Disney’s capacity to effectively self-govern its theme park has been revoked by a statute passed by Florida’s GOP-controlled legislature. The law will now be sent to Governor Ron DeSantis’ desk, where he is likely to approve it, effectively ending Florida and Disney’s long-standing Timon and Pumbaa bond.
The decision is largely perceived as payback for Disney’s criticism of a Florida legislation that prohibits discussion of gender identity and sexual orientation in some classrooms, given that there was little political controversy around Disney World’s special tax status until recently.
After receiving backlash from employees for declining to issue a statement, Disney reversed course. It denounced the bill, put a halt to political payments to Florida legislators, and promised to work to repeal it.
Republicans said that dissolving Disney’s district was not motivated by vengeance. “When Disney kicked the hornet’s nest, we looked at special districts,” GOP Rep. Randy Fine told CNBC.
So, how significant is this?
It’s not a little thing. For the past 55 years, Disney has run the Reedy Creek Improvement District, a special administrative zone. Disney is authorised to build new structures without local consent and is free from certain environmental and wastewater standards under the agreement it reached with Florida.
Dissolving Reedy Creek would require local governments to assume responsibility for municipal services that were previously paid for by Disney, such as multibillion-dollar road upgrades. It also means that taxpayers would be responsible for a $1 billion debt on Reedy Creek’s books.
Jerry L. Demings, the Democratic mayor of Orange County, where Reedy Creek is largely located, told Bloomberg that the legislature has not “sufficiently examined the repercussions.”
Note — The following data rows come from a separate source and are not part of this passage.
Surrogate-model predictions for possibly hypothetical materials (not first-principles results)

Crystal & Theory & Remark & Result \\
\hline
SrSnxGe1−xO3 (x = 0.75)/YLuO3 heterojunction, strained to SrTiO3 (001) & an ML model of a dielectric-dependent hybrid + spin-orbit coupling & this method failed a lab check & conduction band offset of YLuO3 with respect to SrSn0.75Ge0.25O3 3.37 eV \\
KNbO3/KxAg1−xNbO3 (x = 0.5) heterojunction, strained to Ba0.5Pb0.5TiO3 (001) & an ML model of a dielectric-dependent hybrid + spin-orbit coupling & this method failed a lab check & conduction band offset of K0.5Ag0.5NbO3 with respect to KNbO3 0.08 eV \\
LaIn0.5Y0.5O3/SrZr0.25Sn0.75O3 on BaSn0.5Ti0.5O3(001) & an ML model of a dielectric-dependent hybrid + spin-orbit coupling & this method failed a lab check & conduction band offset of SrZr0.25Sn0.75O3 with respect to LaIn0.5Y0.5O3 -1.58 eV \\
LaGaxIn1−xO3 (x = 0.25)/KNbO3 heterojunction, strained to GdScO3 (001) & an ML model of a dielectric-dependent hybrid + spin-orbit coupling & this method failed a lab check & conduction band offset of KNbO3 with respect to LaGa0.25In0.75O3 -2.26 eV \\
Estimates, from a fitted model

ML-estimated atomic volume Ω [Å³]
GeCl2 is 26.0
EuTlNi is 22.8
CsPS2 is 31.0
TbGe2Pd is 18.92
Y6Ni2B4Se14S3 is 21.3
Sb3.55As0.45 is 29.3
CCeCl6K is 27.3
potassium tetrasulfide [C2/m, #12] is 27.5
CaO8TiV2 is 12.98
PrMnF6 [P42/m] is 13.14
AlBaCdO9P2 is 13.21
Er2CuTe2Se0.5S1.5O14 is 13.53
CsLuMgTe3 is 36.2
TbCu6Ge6 [Cmcm] is 15.38
NaCa4C3I3N6 is 20.3
WS6BrF6 is 20.3
ZrSO3 is 13.45
SbSe4Ta4Te4 is 24.8
Li0.75Cu0.25W3Cl7 is 23.7
Mn2Tm is 17.17
Ag3B6BrO10 is 11.34
F7FeZr is 14.86
Ti0.85Tb0.15 is 19.37
OSc3Zn is 16.57
AuN11Na2Sb5 is 16.66
Cu2HgO10Sr4Tl2 [I4/mmm, #139] is 14.73
RuCu0.8Mn6.2O12 is 10.47
Ba3DyGaS6 is 26.2
Cl3CuN4S4 is 20.4
GaNSc3 is 16.67
As2IF17 is 14.62
CuFeNO is 11.80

Formula	Method	Remark	Young's modulus [GPa]
amorphous Mo0.42Ti0.31Ta0.27	ML-r2SCAN	a learned potential made the glass; the modulus is about 15% above a fully relaxed glass's	121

Estimates, from a fitted model

Columns: ML-estimated elastic stiffness constant C33 [GPa]; ML-estimated volume per atom [Å³ per atom]; ML-estimated linear coefficient of thermal expansion [10⁻⁶ K⁻¹]; ML-estimated coefficient of thermal conductivity [W m⁻¹ K⁻¹]; ML-estimated shear modulus G [GPa]
SrBa₂F₆ (I4/mmm) = 100, 18.6, 20, 3.08, 28
Nb₃Si₂ = 320, 15.8, 8, 24.6, 120
KLiSeO₄ = 56, 15.5, 32, 1.61, 15
ZrN₃ (I4/mcm) = 270, 11.0, 10, 12.4, 80
Ce3Co29Ge4B10 = 310, 10.9, 11, 5.8, 90
B₂CEuIr₂ (I4/mmm) = 320, 12.9, 6.5, 14.1, 80
GeCo₃ = 330, 11.4, 13, 25.4, 67
CoMoClO₄ = 71, 15.6, 14, 2.20, 23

# Predictions of a model fitted to DFT for possibly hypothetical materials (not simulated directly)

formula & space group & case & functional & remark & result \\
\hline
orthorhombic LaW3O9(110) surface & Cmcm, no. 63 & - & ML-DFT (r2SCAN) & - & surface formation energy 1.05 J/m² \\
cubic CdTe & F-43m, no. 216 & tellurium interstitial migration, path: the easiest & ML-r²SCAN+rVV10 on a learned potential's paths & - & barrier height for migration 0.10 eV \\
BaLaNiSi3 & Fmmm & - & ML-DFT (r2SCAN) & - & K0 76 GPa \\
Cd2Ge2N3Sb & C2 & (102) surface, from the bulk band edges & ML-hybrid DFT (HSE06) & - & ionization potential (IP) 4.98 eV \\
K0.5Na0.5Nb0.75Sb0.25O3/CaSnO3 heterojunction, pseudomorphic on LaAl0.25Sc0.75O3(001) & - & - & an ML model of a dielectric-dependent hybrid + spin-orbit coupling & this method failed a lab check & Ec(CaSnO3) - Ec(K0.5Na0.5Nb0.75Sb0.25O3) 0.94 eV \\
tetragonal Sr2PdZn7 & P-4m2, no. 115 & - & ML-r²SCAN+rVV10 & - & predicted Eg 0.00 eV \\
stack with a mixed oxide of beryllium (50%) and thulium (50%) between amorphous SiO2 and amorphous HfO2 at a coverage of 10.9×10¹⁴ cations/cm² & - & - & ML-DFT (r2SCAN) & a learned potential made the glass; this method failed a lab check; the HfO2 is largely crystalline & Vth shift -0.133 V \\
triclinic AuPSe4 & P-1, no. 2 & - & ML-r²SCAN+rVV10 & - & effective mass of electrons 0.95 m0 \\
hexagonal Sr2Ca3Pd9P7 & P-6, no. 174 & - & ML-r²SCAN+rVV10 & - & shear modulus G 44.3 GPa \\
Hg0.5625Cd0.4375Te/Zn0.1875Cd0.8125Te heterojunction, pseudomorphic on Hg0.625Zn0.375Te(001) & - & - & ML-HSE06 + spin-orbit coupling & this method failed a lab check & Ec(Zn0.1875Cd0.8125Te) - Ec(Hg0.5625Cd0.4375Te) 0.73 eV \\
Sr7O(BO3)4 & C2/c & - & ML-DFT (r2SCAN) & - & K0 79 GPa \\
In0.9375Al0.0625As0.75P0.25/AlP0.125Sb0.875 heterojunction, pseudomorphic on In0.25Ga0.75As(001) & - & - & ML-HSE06 + spin-orbit coupling & this method failed a lab check & Ec(AlP0.125Sb0.875) - Ec(In0.9375Al0.0625As0.75P0.25) 0.61 eV \\
tetragonal Mg2CdBeS4 & I-42m, no. 121 & neutral cadmium vacancy (VCd), Cd-rich & ML-DFT (r2SCAN) & - & defect formation enthalpy ΔHf 4.59 eV \\
rhombohedral Ba2CaBi6Te12 & R-3m, no. 166 & - & ML-r²SCAN+rVV10 & - & effective hole mass 0.59 m0 \\
amorphous Ge56S44 & - & - & ML-r²SCAN+D3 & a learned potential made the glass & predicted energy gap excluding band tails 1.46 eV \\
tetragonal N2MnC2(211) surface & P4/mbm, no. 127 & - & ML-r²SCAN+rVV10 & - & surface formation energy 0.52 J/m² \\
Hf3Pt3In & P-3m1 & - & ML-r²SCAN+rVV10 & - & predicted Eg 0.00 eV \\
orthorhombic PbInBa2 & Cmcm, no. 63 & - & ML-r²SCAN+rVV10 & - & shear modulus G 15.8 GPa \\
orthorhombic K4ScFeBi14 & Imm2, no. 44 & - & ML-DFT (r2SCAN) & - & electrical resistivity at 300 K 126 uOhm cm \\
hexagonal CsFrSi4O9(12-30) surface & P63, no. 173 & - & ML-DFT (r2SCAN) & - & ionization potential (IP) 5.13 eV \\
monoclinic Li4PbTiO6 & C2, no. 5 & - & ML-DFT (r2SCAN) & - & predicted Eg 2.84 eV \\
Li2Ir & Cmmm & Ir and Li on each other's sites, charge: 0 & ML-DFT (r2SCAN) & - & site-exchange energy for two neighboring atoms 1.84 eV \\
amorphous GaScO3 on GaN & - & - & ML-r²SCAN with hybrid band edges & a learned potential made the glass; this method failed a lab check & Ec(GaScO3) - Ec(GaN) 1.18 eV \\
orthorhombic Ca2SiTe4(100) surface & Pnma, no. 62 & - & ML-DFT (r2SCAN) & - & ionization potential (IP) 5.42 eV \\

| compound | symmetry | theory | ratio of bulk to shear moduli (K/G) |
|---|---|---|---|
| Sc<sub>5</sub>Ni | No. 65 | ML-DFT (r2SCAN) | 1.95 |
| GaFeH10O8 | C2/c | ML-r²SCAN+U+rVV10 | 1.99 |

{"formula": "Ca2Mg3Nb9", "sg": "C222", "xc": "ML-DFT-r2SCAN", "daylight through a 10 nm film [%]": 22}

compound & space group & system & method & remark & result \\
\hline
Zr$_{3}$Au contact on ZnSe (110) & - & - & ML-r²SCAN with HSE06 band edges & this method failed a lab check & electron barrier 0.5 eV \\
GaN channel with an amorphous Ge$_{0.6}$B$_{0.4}$O$_{1.8}$ dielectric & - & - & ML-r²SCAN with hybrid band edges & a learned potential made the glass; this method failed a lab check & electron barrier 2.0 eV \\
amorphous Hf66Si19Mo15 oxide & - & - & ML-DFT (r2SCAN) & a learned potential made the glass & static dielectric constant 14 \\
Ti$_{3}$Au contact on AlAs (001) & - & - & ML-DFT (r2SCAN) & - & interface energy 0.5 J/m² \\
AuCo deposited on amorphous HfO$_{2}$, with 2 O/nm² at the interface & - & - & ML-DFT (r2SCAN) & a learned potential made the glass; this method failed a lab check & effective work function 5.2 eV \\
Y$_{24}$Hf$_{3}$N$_{8}$O$_{16}$F$_{6}$(21$\bar{3}$0) & P$\bar{3}$m1 & - & ML-r²SCAN+rVV10 & - & surface energy 1.4 J/m2 \\
CsK$_{3}$Ga$_{2}$As$_{6}$P$_{3}$(10$\bar{1}$) & Cm & - & ML-DFT (r2SCAN) & - & ionization energy 3.5 eV \\
NiCu$_{5}$Ga$_{2}$ & Pbam & - & ML-DFT (r2SCAN) & - & formation energy -0.1 eV/atom \\
Ga7AlSb8 & F-43m & interstitial Sb & ML-hybrid DFT (HSE06) & further charges may be stable & transition level above valence band (0/-1) 0.6 eV \\
Bi$_{2}$MgS$_{4}$ & C2/m & - & ML-DFT (r2SCAN) & without LO-TO splitting & highest zone-center phonon frequency 324 cm-1 \\
Ba$_{6}$Bi$_{2}$PN & P2$_{1}$/c & - & ML-hybrid DFT (HSE06) & - & estimated band gap 1.2 eV \\
Pa-3 RuS2(100) on Fm-3m KF(100) & - & - & ML-r²SCAN+rVV10 with HSE06 band edges & - & valence offset (film less substrate) 2.1 eV \\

However, the situation is far from over. Experts predict that it will encounter legal challenges and will most likely wind up in court. According to CNBC, David Ramba, executive director of the Florida Association of Special Districts, he hasn’t seen any special districts that didn’t want to be dissolved, let alone one run by a $222 billion business. The only thing he knows for sure is that “a lot of lawyers will get paid.”